#### [Task description]
Please restate, word for word, the lines below that begin at the one with "BiCuO2 (P63/mmc) by" and end at the one with "ordered TiMoSe₂.₅Te₁.₅ (P3m1, #156), (0001)". Leave out all other lines.

Stored data entries:
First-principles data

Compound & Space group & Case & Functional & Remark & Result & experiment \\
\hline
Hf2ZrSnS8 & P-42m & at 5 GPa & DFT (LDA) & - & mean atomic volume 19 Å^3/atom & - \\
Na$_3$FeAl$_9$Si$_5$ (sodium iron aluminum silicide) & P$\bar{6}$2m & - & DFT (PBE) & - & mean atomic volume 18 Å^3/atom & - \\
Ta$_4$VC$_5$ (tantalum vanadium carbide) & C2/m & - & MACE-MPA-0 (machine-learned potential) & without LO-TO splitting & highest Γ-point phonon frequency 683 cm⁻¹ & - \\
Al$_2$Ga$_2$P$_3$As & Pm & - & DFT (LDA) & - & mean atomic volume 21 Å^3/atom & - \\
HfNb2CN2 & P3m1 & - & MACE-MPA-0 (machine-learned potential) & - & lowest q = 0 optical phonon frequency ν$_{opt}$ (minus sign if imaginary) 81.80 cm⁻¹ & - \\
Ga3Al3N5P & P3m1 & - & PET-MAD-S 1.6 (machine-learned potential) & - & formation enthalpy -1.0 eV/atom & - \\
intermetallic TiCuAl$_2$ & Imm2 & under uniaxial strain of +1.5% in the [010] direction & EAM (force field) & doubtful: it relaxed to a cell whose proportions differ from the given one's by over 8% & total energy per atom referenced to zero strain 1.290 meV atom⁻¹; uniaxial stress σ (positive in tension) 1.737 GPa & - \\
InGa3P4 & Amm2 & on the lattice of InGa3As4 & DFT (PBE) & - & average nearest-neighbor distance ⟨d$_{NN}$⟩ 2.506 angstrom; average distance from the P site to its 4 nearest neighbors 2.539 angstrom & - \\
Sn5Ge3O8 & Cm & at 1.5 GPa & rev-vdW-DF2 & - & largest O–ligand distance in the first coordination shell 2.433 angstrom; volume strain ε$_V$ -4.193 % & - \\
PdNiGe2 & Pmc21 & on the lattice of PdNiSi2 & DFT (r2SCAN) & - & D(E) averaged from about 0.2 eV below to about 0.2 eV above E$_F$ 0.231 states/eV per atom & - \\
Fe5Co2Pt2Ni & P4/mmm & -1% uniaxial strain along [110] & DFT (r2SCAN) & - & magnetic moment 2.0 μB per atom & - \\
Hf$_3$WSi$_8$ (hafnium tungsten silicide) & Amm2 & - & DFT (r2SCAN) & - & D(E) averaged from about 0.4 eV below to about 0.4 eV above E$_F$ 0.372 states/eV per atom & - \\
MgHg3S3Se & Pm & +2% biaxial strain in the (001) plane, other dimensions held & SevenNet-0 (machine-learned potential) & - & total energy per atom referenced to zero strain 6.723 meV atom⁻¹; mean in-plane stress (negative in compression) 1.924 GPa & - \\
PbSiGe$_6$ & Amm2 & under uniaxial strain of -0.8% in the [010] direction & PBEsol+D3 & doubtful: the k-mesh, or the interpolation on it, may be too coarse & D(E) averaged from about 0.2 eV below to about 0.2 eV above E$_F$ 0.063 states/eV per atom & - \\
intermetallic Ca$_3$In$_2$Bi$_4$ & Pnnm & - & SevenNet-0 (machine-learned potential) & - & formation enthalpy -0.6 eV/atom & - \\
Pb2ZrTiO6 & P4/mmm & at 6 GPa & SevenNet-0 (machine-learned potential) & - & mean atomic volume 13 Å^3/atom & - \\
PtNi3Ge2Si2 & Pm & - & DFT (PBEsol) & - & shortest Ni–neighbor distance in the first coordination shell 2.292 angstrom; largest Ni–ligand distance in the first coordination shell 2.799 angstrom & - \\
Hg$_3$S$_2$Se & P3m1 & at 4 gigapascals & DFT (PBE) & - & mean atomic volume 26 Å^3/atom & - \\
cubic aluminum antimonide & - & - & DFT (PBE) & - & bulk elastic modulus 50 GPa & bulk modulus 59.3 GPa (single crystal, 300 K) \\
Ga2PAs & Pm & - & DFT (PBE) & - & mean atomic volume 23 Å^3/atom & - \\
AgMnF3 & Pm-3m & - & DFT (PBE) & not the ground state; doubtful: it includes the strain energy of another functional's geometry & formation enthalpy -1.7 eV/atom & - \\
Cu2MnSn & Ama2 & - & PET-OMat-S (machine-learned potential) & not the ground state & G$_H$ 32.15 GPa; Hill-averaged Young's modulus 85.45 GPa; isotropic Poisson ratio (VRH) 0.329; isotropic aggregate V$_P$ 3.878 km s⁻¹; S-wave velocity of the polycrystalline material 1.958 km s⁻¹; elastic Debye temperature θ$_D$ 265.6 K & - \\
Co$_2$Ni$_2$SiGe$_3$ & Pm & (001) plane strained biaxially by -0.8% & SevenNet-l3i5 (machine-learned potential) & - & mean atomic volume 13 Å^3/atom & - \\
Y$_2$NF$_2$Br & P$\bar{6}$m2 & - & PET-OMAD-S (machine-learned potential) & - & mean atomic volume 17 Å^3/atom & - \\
...
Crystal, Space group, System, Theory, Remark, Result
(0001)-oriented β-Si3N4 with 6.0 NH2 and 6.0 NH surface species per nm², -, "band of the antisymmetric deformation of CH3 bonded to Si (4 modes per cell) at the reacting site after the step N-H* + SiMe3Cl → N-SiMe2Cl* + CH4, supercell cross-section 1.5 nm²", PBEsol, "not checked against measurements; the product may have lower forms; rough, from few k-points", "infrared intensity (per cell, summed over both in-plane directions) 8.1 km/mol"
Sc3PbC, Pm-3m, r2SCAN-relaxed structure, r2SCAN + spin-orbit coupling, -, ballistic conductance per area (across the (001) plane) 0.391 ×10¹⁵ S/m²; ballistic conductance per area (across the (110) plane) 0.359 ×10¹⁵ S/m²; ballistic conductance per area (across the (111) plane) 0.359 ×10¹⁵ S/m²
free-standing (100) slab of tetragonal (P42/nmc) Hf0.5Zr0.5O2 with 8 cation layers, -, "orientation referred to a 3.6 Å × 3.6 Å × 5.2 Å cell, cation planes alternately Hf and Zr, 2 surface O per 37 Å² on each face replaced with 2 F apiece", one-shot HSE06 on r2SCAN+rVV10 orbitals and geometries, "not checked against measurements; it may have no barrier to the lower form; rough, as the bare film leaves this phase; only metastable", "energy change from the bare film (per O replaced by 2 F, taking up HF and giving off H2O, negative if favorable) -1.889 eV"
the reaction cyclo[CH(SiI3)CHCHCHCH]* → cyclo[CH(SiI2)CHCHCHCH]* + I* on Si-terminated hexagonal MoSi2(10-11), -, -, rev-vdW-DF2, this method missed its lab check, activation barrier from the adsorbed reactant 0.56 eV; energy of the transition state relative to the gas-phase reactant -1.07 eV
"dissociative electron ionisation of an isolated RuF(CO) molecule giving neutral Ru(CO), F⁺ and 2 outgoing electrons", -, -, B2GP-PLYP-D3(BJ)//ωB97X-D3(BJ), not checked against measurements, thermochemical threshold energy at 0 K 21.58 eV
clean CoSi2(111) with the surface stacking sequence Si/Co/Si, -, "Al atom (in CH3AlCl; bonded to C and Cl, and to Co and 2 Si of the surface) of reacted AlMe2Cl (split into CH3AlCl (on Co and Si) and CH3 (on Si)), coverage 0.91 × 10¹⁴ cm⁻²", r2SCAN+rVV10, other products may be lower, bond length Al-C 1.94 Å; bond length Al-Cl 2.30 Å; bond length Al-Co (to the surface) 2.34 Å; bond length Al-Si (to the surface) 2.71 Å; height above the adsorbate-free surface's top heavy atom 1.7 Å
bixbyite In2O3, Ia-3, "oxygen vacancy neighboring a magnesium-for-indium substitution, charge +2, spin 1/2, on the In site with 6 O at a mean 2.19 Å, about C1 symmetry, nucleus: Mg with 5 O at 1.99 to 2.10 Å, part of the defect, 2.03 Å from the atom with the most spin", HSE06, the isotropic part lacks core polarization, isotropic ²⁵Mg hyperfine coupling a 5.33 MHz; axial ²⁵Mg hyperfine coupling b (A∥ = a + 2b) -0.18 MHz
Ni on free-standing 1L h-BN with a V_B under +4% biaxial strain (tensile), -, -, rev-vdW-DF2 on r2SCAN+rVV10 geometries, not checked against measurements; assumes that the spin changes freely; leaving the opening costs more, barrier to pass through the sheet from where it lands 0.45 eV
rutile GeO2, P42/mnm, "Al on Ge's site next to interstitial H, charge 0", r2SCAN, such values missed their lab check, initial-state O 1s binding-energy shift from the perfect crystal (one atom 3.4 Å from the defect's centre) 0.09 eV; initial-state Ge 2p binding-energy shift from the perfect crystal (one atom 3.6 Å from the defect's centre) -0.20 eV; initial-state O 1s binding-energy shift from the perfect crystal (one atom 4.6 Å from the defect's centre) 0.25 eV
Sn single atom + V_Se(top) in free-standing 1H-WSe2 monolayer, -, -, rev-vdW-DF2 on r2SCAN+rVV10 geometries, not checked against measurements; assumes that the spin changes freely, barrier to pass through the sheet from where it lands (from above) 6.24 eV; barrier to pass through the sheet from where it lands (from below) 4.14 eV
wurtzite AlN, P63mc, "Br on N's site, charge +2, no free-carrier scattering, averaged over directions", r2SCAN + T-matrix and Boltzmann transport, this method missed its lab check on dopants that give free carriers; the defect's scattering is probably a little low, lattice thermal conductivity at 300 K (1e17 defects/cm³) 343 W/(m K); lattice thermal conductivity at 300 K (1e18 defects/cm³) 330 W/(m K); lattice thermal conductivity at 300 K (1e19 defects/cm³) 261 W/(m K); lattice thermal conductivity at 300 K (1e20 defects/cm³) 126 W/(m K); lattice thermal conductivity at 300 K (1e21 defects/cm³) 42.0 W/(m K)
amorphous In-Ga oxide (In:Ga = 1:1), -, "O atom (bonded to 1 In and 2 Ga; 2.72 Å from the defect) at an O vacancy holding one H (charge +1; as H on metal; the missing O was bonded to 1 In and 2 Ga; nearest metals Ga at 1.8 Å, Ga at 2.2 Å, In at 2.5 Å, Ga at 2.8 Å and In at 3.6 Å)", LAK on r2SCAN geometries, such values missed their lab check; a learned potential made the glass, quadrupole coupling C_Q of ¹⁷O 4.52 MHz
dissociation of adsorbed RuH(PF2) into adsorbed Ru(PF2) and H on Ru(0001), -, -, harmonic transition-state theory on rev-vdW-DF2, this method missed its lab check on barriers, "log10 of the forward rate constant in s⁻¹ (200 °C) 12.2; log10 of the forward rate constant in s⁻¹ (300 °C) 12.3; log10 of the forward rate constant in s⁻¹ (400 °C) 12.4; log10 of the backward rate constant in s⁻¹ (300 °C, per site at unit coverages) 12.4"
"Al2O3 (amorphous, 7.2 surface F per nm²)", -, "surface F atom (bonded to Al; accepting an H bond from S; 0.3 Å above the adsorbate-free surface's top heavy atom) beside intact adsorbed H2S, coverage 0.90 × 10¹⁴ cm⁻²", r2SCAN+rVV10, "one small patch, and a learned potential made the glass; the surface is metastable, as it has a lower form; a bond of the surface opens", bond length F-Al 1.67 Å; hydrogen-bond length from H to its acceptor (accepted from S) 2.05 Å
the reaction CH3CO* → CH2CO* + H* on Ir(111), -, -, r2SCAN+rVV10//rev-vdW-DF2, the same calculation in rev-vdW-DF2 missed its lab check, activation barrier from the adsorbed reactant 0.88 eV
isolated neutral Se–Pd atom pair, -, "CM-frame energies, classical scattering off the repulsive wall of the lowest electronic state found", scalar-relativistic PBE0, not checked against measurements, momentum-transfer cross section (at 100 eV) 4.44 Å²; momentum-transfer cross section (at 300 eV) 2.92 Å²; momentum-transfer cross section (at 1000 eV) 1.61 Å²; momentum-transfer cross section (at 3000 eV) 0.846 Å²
--
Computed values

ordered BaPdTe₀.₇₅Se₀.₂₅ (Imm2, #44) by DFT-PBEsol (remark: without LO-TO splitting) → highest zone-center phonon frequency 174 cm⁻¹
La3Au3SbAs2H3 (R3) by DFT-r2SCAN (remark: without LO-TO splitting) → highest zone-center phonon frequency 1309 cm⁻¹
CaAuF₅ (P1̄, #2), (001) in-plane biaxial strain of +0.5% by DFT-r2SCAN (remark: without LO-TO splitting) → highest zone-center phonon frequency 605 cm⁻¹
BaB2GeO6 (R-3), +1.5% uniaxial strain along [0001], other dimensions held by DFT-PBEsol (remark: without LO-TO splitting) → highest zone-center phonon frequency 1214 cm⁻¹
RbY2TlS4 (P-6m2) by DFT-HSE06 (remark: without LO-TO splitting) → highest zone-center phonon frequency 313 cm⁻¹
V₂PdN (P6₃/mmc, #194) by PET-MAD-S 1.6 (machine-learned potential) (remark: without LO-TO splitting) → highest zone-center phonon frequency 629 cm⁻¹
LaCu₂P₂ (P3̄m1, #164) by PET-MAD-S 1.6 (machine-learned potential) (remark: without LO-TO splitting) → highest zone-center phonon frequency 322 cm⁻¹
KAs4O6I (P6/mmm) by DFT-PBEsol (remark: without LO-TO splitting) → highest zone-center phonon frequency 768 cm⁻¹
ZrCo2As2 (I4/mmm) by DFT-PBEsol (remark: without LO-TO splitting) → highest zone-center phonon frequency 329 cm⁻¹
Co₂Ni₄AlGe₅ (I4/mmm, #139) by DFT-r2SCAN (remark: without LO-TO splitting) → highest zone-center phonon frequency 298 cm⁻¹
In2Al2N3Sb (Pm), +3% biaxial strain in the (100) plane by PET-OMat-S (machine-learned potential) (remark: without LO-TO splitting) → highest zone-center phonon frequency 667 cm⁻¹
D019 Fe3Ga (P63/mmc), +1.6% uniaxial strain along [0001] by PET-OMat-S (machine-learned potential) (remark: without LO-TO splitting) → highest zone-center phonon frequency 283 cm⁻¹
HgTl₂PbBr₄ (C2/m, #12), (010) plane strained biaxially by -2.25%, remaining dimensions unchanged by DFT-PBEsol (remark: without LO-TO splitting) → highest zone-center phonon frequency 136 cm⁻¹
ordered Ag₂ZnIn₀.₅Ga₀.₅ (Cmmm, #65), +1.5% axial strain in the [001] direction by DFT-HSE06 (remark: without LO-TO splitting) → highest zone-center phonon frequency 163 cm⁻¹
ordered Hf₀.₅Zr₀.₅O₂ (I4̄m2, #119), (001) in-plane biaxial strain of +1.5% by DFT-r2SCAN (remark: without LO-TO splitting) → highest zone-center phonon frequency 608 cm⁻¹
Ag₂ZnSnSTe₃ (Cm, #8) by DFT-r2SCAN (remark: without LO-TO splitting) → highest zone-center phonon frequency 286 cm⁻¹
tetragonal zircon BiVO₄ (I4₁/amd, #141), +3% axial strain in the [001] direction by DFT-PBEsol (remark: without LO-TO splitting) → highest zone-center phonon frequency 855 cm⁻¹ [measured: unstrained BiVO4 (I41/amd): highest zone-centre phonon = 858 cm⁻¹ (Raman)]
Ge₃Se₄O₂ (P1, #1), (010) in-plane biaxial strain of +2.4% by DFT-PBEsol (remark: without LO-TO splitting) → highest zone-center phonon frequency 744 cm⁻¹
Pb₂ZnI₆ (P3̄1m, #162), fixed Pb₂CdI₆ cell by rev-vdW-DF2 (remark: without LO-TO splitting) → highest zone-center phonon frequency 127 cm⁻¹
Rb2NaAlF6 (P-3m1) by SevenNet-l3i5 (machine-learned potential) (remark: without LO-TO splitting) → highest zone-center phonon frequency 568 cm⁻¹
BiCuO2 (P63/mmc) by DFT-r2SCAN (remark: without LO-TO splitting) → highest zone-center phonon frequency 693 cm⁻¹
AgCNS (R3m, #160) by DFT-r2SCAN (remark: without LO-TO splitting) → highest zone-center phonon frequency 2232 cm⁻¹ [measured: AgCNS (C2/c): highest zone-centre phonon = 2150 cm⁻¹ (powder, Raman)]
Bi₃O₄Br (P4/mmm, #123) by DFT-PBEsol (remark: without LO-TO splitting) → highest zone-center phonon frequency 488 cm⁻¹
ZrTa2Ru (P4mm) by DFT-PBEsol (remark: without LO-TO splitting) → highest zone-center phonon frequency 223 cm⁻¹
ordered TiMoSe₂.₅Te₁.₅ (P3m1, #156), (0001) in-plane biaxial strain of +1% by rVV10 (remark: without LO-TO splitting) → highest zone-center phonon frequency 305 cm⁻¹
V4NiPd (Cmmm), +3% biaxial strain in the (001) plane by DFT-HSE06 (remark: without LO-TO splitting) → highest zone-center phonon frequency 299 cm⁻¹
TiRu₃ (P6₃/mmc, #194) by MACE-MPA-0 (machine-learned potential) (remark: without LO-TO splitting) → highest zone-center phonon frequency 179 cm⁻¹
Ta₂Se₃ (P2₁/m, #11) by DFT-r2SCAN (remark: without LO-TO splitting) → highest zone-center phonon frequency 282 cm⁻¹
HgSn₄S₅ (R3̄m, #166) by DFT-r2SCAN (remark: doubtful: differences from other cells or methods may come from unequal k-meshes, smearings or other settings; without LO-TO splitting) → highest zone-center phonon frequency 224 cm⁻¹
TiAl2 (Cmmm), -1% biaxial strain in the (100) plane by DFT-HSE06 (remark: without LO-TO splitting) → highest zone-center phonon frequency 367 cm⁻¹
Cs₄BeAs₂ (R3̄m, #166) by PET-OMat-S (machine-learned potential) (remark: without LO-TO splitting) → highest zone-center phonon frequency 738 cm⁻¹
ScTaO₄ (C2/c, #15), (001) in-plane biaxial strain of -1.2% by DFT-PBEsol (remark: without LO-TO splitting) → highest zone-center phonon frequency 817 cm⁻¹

#### [Final answer]
BiCuO2 (P63/mmc) by DFT-r2SCAN (remark: without LO-TO splitting) → highest zone-center phonon frequency 693 cm⁻¹
AgCNS (R3m, #160) by DFT-r2SCAN (remark: without LO-TO splitting) → highest zone-center phonon frequency 2232 cm⁻¹ [measured: AgCNS (C2/c): highest zone-centre phonon = 2150 cm⁻¹ (powder, Raman)]
Bi₃O₄Br (P4/mmm, #123) by DFT-PBEsol (remark: without LO-TO splitting) → highest zone-center phonon frequency 488 cm⁻¹
ZrTa2Ru (P4mm) by DFT-PBEsol (remark: without LO-TO splitting) → highest zone-center phonon frequency 223 cm⁻¹
ordered TiMoSe₂.₅Te₁.₅ (P3m1, #156), (0001) in-plane biaxial strain of +1% by rVV10 (remark: without LO-TO splitting) → highest zone-center phonon frequency 305 cm⁻¹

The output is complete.